🤖 AI Summary
This study addresses the design of efficient, general-purpose, and scalable embedding representations for Earth observation (EO) tasks by systematically evaluating key architectural and training choices when using GeoFM as a feature extractor. These include backbone architecture, pretraining strategy, representation depth, spatial aggregation, and multi-objective fusion. Experiments on the NeuCo-Bench benchmark demonstrate that a Transformer backbone combined with mean pooling establishes a strong baseline; intermediate ResNet layers outperform final-layer features; self-supervised objectives offer task-specific advantages; and multi-objective fusion substantially enhances robustness. The resulting embeddings compress the original input by over 500× while maintaining high performance across diverse downstream EO tasks, underscoring the critical role of thoughtful embedding design in enabling scalable EO workflows.
📝 Abstract
Earth observation (EO) missions produce petabytes of multispectral imagery, increasingly analyzed using large Geospatial Foundation Models (GeoFMs). Alongside end-to-end adaptation, workflows make growing use of intermediate representations as task-agnostic embeddings, enabling models to compute representations once and reuse them across downstream tasks.
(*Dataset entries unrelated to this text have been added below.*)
{"compound": "nickel monosilicide", "space_group": "Pmmn", "method": "GGA-PBEsol", "N(E) within ~0.2 eV of EF [states/eV per atom]": 0.232, "⟨vF⟩ [10⁵ m/s]": 4.624, "direction-averaged Drude plasma frequency [eV]": 3.939, "bulk resistivity × MFP, directional mean [10⁻¹⁶ Ω m²]": 18.40, "experiment": "NiSi (Pnma): plasma energy = 3.8 eV (Drude fit to optical constants)"}
{"compound": "Y4CuZn", "space_group": "P4/mmm", "method": "r²SCAN", "N(E) within ~0.2 eV of EF [states/eV per atom]": 1.156}
{"compound": "Tl4Bi", "space_group": "P-3m1", "method": "HSE", "N(E) within ~0.2 eV of EF [states/eV per atom]": 0.400}
{"compound": "Ca3SeC3", "space_group": "P-6m2", "system": "-1% biaxial strain in the (0001) plane", "method": "HSE", "computed energy band gap [eV]": 1.93}
{"compound": "Ni4AgAl5", "space_group": "P4/mmm", "method": "PET-OMat-S (machine-learned potential)", "bulk modulus B [GPa]": 140}
{"compound": "V2SiMoC4", "space_group": "P3m1", "system": "-0.5% biaxial strain in the (0001) plane", "method": "SCAN+rVV10", "mean atomic volume [Å3/atom]": 11.3}
{"compound": "Ni3InSn2", "space_group": "P6/mmm", "system": "(0001)-plane biaxial strain: +3%, cell clamped out of plane", "method": "WC", "N(E) within ~0.2 eV of EF [states/eV per atom]": 0.395}
{"compound": "TiCuSiP", "space_group": "P4/nmm", "system": "on the lattice of ZrCuSiP", "method": "GGA-PBEsol", "ρab (phonon-limited, 300 K) [μΩ-cm]": 25.75, "c-axis resistivity due to electron-phonon scattering at 300 K [μΩ-cm]": 63.45, "λep": 0.239, "electron mean free path λ (300 K) [nm]": 8.837}
{"compound": "MgGa2PbN4", "space_group": "Pmm2", "system": "cell parameters taken from MgGa2SnN4", "method": "TASK", "computed direct band gap [eV]": 0.813}
{"compound": "NaAlPH", "space_group": "P63mc", "system": "at 10 GPa", "method": "r²SCAN", "ΔV/V [%]": -16.12}
{"compound": "AlRuAs", "space_group": "P4/nmm", "method": "MACE-MPA-0 (machine-learned potential)", "C44 [GPa]": 42.63, "ν_VRH": 0.269, "aggregate compressional wave velocity VP [km s⁻¹]": 5.304, "transverse wave speed cT in a polycrystalline solid [km s⁻¹]": 2.984, "Debye characteristic temperature from elastic data [K]": 390.1}
{"compound": "Mn5Fe3N2", "space_group": "I4/mmm", "method": "MACE-MPA-0 (machine-learned potential)", "bulk modulus B [GPa]": 156}
{"compound": "Nb3CN2", "space_group": "P-62m", "method": "r²SCAN", "remark": "doubtful: two programs disagree under PBEsol", "ρab (phonon-limited, 300 K) [μΩ-cm]": 26.66}
{"compound": "Cd4Hg2Se2TeS3", "space_group": "C2", "method": "HSE", "minimum optical phonon frequency ω_min at the Γ point (imaginary modes negative) [cm^-1]": 22.22}
{"compound": "Ti4Ga3Si5", "space_group": "Cm", "method": "r2SCAN+SOC", "N(E) within ~0.4 eV of EF [states/eV per atom]": 0.415}
{"compound": "ZrSn3S7Se", "space_group": "P3m1", "method": "r2SCAN+rVV10", "minimum optical phonon frequency ω_min at the Γ point (imaginary modes negative) [cm^-1]": 18.15}
{"compound": "Ni5Ag", "space_group": "P4/mmm", "method": "GGA-PBEsol", "remark": "without LO-TO splitting", "highest-frequency Γ mode without LO–TO splitting [cm^-1]": 288}
{"compound": "La4Ga3Si5", "space_group": "Cm", "method": "PET-OMat-S (machine-learned potential)", "minimum optical phonon frequency ω_min at the Γ point (imaginary modes negative) [cm^-1]": 53.18}
{"compound": "Be2Al2Si2P5N", "space_group": "P1", "method": "r2SCAN+D3(BJ)", "computed energy band gap [eV]": 1.25}
{"compound": "KClF6", "space_group": "R-3", "method": "LDA", "remark": "doubtful", "electron band mass [m_0]": 2.63}
{"compound": "Mg2Sc6C", "space_group": "Fm-3m", "method": "LDA", "minimum optical phonon frequency ω_min at the Γ point (imaginary modes negative) [cm^-1]": 43.38}
{"compound": "GaAlBP3", "space_group": "C222_1", "method": "optB88-vdW", "computed direct band gap [eV]": 1.470}
{"compound": "Si3Ge7", "space_group": "R3m", "method": "LDA", "computed direct band gap [eV]": 0.634}
{"compound": "Al5P3BiSb", "space_group": "R3m", "system": "strained +3.6% in shear between [1-100] and [0001]", "method": "PET-MAD-S 1.6 (machine-learned potential)", "ΔE vs. the undeformed cell [meV/atom]": 2.875, "τ [GPa]": 1.075}
{"compound": "rhombohedral BaBiO3", "space_group": "R-3", "system": "+1.5% biaxial strain in the (11-20) plane", "method": "GGA-PBEsol", "remark": "doubtful: the cells may differ in a second way, such as a distortion that only some of them made, so their differences needn't come from the stated change", "minimum optical phonon frequency ω_min at the Γ point (imaginary modes negative) [cm^-1]": 52.29}
{"compound": "bismuth niobate", "space_group": "C2/c", "system": "-1% biaxial strain parallel to (001)", "method": "LC-ωPBE", "computed energy band gap [eV]": 8.87, "experiment": "unstrained BiNbO4 (phase not stated): band gap = 2.6 eV"}
{"compound": "R-phase bismuth ferrite", "system": "(0001)-plane biaxial strain: -3%, cell clamped out of plane", "method": "PBEsol0", "minimum optical phonon frequency ω_min at the Γ point (imaginary modes negative) [cm^-1]": 96.57}
{"compound": "Na2TeI6", "space_group": "P-31m", "method": "r2SCAN+D3(BJ)", "remark": "without LO-TO splitting", "highest-frequency Γ mode without LO–TO splitting [cm^-1]": 179}
{"compound": "CaYCdAg", "space_group": "F-43m", "method": "GGA-PBEsol", "Debye characteristic temperature from elastic data [K]": 234.0}
{"compound": "SrGe2Br6", "space_group": "C2/m", "method": "rVV10", "harmonic average of the effective mass of holes over crystal directions [m_0]": 1.148}
{"compound": "lithium oxide", "space_group": "P4_2/mnm", "system": "uniaxial [100] strain of +0.75%", "method": "rigid-ion Morse (force field)", "mean atomic volume [Å3/atom]": 9.9, "experiment": "unstrained Li2O (Fm-3m): volume = 8.23 Å³/atom (diffraction)"}
{"compound": "Ca3CdF4Cl4", "space_group": "Pm", "method": "r2SCAN+D3(BJ)", "remark": "doubtful", "harmonic average of the effective mass of holes over crystal directions [m_0]": 2.184}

Consequently, when GeoFMs act as feature extractors, decisions about how representations are obtained, aggregated, and combined affect downstream performance and pipeline scalability. Understanding these trade-offs is essential for scalable embedding-based EO workflows, where compact embeddings can replace raw data while remaining broadly useful. We present a systematic analysis of embedding design in GeoFM-based EO workflows. Leveraging NeuCo-Bench, we study how backbone architecture, pretraining strategy, representation depth, spatial aggregation, and representation combination influence EO task performance. We demonstrate the usability of GeoFM embeddings by aggregating them into fixed-size representations more than 500x smaller than the raw input data. Across models, we find consistent trends: transformer backbones with mean pooling provide strong default embeddings, intermediate ResNet layers can outperform final layers, self-supervised objectives exhibit task-specific strengths, and combining embeddings from different objectives often improves robustness.